ASSIGNED TASK
Check each statement against the forum post below about slow char-by-char parsing. Reply yes if it agrees with the post and no if it does not, and quote the deciding words for each.
1. The whole text file is currently saved in a string.
2. Processing a 150 kB file takes about 3 seconds.
3. The code in the post is a simplified version of what the poster uses.

** DOCUMENT SECTION follows **

Hi,
for a parsing I need to read a text file (up to some MB) char by char and appending the char to a string when some conditions are satisfied.
At present I save the whole text file in a string and I loop on in using Mid(i, 1). The code below (a standalone and simplified version of what I use) works but it is extremely slow. As you can test by yourself, using the attached input file, it takes ~30 s to process a 150 kB file (!).
How can I improve the speed? Ideas?
Thanks.
Test file: https://www.dropbox.com/s/ths009g6esr0b8c/testFILE.txt?dl=0
#pragma disableBackgroundTasks
Dim time As Double = Microseconds
Dim f As New FolderItem("testFILE.txt", FolderItem.PathTypeNative)
if f = Nil OR f.Exists = false then Return
Dim t As TextInputStream
t = TextInputStream.Open(f)
t.Encoding = Encodings.UTF8
Dim mInput As String = t.ReadAll
Dim rg as New RegEx
Dim myMatch as RegExMatch
rg.SearchPattern = "\\s+"
rg.ReplacementPattern = " "
rg.Options.ReplaceAllMatches = True
mInput = rg.Replace(mInput)
Dim c As String
Dim entry As String
Dim found As Boolean = False
Dim paren As Integer = -1
Dim quotes As Integer = -1
for i As Integer = 1 to mInput.Len
c = mInput.Mid(i, 1)
if c = "@" then
if not found then
// here I initialize a new object
found = true
paren = -1
quotes = -1
end if
entry = c
continue
end if
if c = """" then
if quotes = -1 OR quotes = 0 then
quotes = 1
elseif quotes = 1 then
quotes = 0
end if
entry = entry + c
continue
end if
if c = "{" then
if paren = -1 then
paren = 1
else
paren = paren + 1
end if
entry = entry + c
continue
end if
if c = "}" then
if paren = -1 then
Return
else
paren = paren - 1
if found AND paren = 0 AND (quotes = 0 OR quotes = -1) then
found = false
// here I add the object to an array
entry = ""
continue
end if
end if
entry = entry + c
continue
end if
if c = "," then
if found AND paren = 1 AND (quotes = 0 OR quotes = -1) then
// here I fill the object
entry = ""
continue
end if
entry = entry + c
continue
end if
entry = entry + c
next
MsgBox Str((Microseconds-time )/1000000) + " seconds"

** End of DOCUMENT SECTION **
** PROVIDED RECORDS follows **

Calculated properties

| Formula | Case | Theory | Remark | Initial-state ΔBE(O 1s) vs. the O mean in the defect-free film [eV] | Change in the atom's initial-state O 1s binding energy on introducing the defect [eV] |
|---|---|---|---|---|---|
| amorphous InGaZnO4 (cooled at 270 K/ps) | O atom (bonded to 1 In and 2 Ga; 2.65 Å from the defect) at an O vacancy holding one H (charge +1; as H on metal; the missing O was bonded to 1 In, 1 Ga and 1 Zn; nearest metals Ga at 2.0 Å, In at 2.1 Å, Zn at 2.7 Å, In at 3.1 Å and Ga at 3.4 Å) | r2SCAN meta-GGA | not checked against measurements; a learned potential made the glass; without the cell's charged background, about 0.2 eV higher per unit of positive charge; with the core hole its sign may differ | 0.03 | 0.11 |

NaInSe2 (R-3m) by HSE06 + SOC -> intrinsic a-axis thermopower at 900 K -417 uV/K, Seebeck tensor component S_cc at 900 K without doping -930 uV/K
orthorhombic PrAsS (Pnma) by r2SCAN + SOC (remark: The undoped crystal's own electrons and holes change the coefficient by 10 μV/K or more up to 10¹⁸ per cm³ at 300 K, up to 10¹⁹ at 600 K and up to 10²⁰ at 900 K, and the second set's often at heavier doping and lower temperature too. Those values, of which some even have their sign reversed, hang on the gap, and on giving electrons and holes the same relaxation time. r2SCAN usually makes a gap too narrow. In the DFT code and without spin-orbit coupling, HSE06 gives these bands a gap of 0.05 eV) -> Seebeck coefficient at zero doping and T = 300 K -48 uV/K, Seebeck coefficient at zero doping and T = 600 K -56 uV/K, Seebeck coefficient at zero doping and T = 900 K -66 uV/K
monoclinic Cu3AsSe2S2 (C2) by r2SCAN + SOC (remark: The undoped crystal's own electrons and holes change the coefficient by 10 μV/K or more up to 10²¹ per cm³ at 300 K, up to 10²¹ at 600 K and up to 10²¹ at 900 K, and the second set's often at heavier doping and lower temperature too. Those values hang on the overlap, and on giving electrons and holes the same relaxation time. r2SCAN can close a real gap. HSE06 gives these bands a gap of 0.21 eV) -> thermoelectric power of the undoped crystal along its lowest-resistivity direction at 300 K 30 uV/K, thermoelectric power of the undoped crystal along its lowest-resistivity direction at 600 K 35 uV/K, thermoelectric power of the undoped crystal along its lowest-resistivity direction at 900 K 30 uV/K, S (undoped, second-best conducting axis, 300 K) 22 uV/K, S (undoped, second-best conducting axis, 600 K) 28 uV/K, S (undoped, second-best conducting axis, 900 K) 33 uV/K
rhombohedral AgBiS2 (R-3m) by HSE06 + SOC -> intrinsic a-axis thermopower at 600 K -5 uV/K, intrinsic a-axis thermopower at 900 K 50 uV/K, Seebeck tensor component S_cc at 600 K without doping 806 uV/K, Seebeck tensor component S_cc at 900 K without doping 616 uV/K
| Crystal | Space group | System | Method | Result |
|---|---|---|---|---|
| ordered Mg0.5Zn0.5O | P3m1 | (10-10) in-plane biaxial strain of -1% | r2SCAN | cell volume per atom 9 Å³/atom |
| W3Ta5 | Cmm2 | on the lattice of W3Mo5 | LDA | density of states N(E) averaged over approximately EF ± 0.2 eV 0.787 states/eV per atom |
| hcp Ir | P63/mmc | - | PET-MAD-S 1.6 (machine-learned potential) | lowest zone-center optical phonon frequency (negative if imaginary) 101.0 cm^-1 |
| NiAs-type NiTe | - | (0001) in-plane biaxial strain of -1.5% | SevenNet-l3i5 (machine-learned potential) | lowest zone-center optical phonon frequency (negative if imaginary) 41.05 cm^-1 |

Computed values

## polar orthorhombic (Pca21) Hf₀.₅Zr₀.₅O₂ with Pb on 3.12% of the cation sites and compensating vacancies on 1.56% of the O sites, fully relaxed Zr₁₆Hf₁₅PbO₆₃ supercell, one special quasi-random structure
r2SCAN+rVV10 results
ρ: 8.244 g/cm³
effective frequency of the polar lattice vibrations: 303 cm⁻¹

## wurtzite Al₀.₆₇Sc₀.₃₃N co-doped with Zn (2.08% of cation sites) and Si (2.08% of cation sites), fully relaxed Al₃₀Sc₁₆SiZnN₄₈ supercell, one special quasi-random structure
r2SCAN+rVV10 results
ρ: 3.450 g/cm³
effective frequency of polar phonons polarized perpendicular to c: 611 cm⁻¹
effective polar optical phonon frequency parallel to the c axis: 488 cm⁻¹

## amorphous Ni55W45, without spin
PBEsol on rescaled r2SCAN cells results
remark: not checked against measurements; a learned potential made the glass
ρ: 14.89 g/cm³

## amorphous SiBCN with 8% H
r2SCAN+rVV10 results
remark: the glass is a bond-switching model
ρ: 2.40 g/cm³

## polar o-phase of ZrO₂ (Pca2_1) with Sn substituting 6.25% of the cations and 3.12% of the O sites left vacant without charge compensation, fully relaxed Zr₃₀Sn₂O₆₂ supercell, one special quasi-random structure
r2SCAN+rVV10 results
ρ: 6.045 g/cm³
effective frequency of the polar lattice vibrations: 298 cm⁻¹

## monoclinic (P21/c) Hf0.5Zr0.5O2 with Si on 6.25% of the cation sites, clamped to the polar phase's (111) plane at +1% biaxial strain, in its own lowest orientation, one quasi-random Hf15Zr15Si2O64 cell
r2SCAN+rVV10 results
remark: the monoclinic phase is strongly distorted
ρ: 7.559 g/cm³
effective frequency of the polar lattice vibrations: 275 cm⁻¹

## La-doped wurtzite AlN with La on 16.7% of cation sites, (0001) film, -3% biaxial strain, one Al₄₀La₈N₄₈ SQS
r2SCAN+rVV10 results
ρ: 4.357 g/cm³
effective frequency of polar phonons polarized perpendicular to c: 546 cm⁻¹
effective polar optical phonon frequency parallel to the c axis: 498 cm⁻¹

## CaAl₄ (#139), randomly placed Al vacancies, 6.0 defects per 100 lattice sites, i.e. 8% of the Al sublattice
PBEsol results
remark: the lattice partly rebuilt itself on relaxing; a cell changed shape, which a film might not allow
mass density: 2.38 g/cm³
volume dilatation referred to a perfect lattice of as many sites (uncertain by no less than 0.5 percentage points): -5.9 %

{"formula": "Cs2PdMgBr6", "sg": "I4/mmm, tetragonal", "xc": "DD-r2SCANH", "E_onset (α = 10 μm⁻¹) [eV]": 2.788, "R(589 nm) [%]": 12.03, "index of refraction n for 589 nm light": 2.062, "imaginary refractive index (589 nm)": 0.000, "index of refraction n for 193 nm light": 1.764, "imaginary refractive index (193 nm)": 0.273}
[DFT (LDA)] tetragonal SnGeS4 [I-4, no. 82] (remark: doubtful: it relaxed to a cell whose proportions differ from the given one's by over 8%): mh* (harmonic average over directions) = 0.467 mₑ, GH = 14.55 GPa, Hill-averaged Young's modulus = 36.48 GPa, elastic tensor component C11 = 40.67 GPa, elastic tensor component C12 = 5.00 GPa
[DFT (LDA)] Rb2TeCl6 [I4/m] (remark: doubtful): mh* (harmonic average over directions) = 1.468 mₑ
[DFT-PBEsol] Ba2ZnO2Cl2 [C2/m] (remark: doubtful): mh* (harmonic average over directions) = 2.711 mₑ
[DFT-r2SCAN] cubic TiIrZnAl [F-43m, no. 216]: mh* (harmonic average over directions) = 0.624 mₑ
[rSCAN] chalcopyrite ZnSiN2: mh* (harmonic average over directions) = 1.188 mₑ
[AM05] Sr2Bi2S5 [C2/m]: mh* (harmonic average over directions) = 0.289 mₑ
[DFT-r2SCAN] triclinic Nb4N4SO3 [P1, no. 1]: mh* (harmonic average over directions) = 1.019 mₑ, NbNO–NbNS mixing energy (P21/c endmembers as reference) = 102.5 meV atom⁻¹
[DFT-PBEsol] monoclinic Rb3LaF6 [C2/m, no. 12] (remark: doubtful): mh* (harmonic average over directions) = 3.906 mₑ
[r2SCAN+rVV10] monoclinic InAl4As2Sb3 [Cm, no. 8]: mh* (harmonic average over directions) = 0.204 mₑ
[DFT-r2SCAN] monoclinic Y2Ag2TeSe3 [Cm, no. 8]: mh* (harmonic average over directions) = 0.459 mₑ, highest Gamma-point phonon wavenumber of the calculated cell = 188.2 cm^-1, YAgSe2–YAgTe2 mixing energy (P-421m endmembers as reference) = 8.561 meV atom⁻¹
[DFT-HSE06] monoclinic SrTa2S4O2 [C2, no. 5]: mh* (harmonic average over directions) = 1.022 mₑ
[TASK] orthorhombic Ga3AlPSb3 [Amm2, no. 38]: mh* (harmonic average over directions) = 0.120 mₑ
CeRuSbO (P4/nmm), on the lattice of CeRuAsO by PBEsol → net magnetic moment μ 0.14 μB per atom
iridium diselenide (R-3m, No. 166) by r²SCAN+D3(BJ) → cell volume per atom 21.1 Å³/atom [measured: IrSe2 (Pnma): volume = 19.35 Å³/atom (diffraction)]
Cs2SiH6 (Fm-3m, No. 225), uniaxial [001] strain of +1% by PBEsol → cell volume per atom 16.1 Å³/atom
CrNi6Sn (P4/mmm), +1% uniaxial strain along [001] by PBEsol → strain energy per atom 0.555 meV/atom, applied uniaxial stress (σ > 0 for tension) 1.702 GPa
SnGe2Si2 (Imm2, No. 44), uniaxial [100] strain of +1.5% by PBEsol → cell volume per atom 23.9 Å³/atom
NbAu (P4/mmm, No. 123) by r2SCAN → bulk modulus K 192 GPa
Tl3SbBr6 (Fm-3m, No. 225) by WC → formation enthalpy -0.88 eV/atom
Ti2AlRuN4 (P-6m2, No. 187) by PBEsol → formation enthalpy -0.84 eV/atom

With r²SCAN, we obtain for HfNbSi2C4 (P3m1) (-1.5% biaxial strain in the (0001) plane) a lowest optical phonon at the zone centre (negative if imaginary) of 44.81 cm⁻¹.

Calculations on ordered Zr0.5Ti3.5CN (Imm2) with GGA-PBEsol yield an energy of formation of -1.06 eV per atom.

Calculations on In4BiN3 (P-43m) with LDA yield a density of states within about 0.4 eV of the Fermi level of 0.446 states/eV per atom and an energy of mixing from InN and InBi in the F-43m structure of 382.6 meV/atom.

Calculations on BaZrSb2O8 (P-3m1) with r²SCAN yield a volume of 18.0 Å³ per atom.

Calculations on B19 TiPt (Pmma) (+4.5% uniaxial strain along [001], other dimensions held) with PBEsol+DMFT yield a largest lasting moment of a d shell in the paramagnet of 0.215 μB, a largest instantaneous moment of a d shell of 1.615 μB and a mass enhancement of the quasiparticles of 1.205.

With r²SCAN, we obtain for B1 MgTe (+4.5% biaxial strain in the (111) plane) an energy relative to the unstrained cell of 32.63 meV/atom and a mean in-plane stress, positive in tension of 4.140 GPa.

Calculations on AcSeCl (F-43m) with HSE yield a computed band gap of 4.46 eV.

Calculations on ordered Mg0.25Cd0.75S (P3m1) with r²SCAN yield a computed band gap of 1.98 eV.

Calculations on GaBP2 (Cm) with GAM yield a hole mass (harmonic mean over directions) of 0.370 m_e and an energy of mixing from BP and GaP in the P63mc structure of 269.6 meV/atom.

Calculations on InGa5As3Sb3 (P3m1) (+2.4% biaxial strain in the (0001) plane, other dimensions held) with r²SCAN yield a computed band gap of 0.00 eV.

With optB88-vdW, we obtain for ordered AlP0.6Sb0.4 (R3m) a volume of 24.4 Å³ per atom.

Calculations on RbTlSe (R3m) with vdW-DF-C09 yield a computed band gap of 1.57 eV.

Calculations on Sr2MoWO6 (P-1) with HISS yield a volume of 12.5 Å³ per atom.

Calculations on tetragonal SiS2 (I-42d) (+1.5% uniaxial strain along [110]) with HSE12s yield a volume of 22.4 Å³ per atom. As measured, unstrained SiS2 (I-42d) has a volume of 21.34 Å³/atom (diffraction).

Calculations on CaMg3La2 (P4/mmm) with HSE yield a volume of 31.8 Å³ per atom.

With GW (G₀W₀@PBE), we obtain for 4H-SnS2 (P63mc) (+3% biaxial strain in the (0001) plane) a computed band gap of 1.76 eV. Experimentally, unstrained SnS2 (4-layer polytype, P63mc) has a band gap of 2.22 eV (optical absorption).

** End of PROVIDED RECORDS **

ANSWER TO THIS TASK
1. Yes: "At present I save the whole text file in a string"
2. No: "it takes ~30 s to process a 150 kB file"
3. Yes: "a standalone and simplified version of what I use"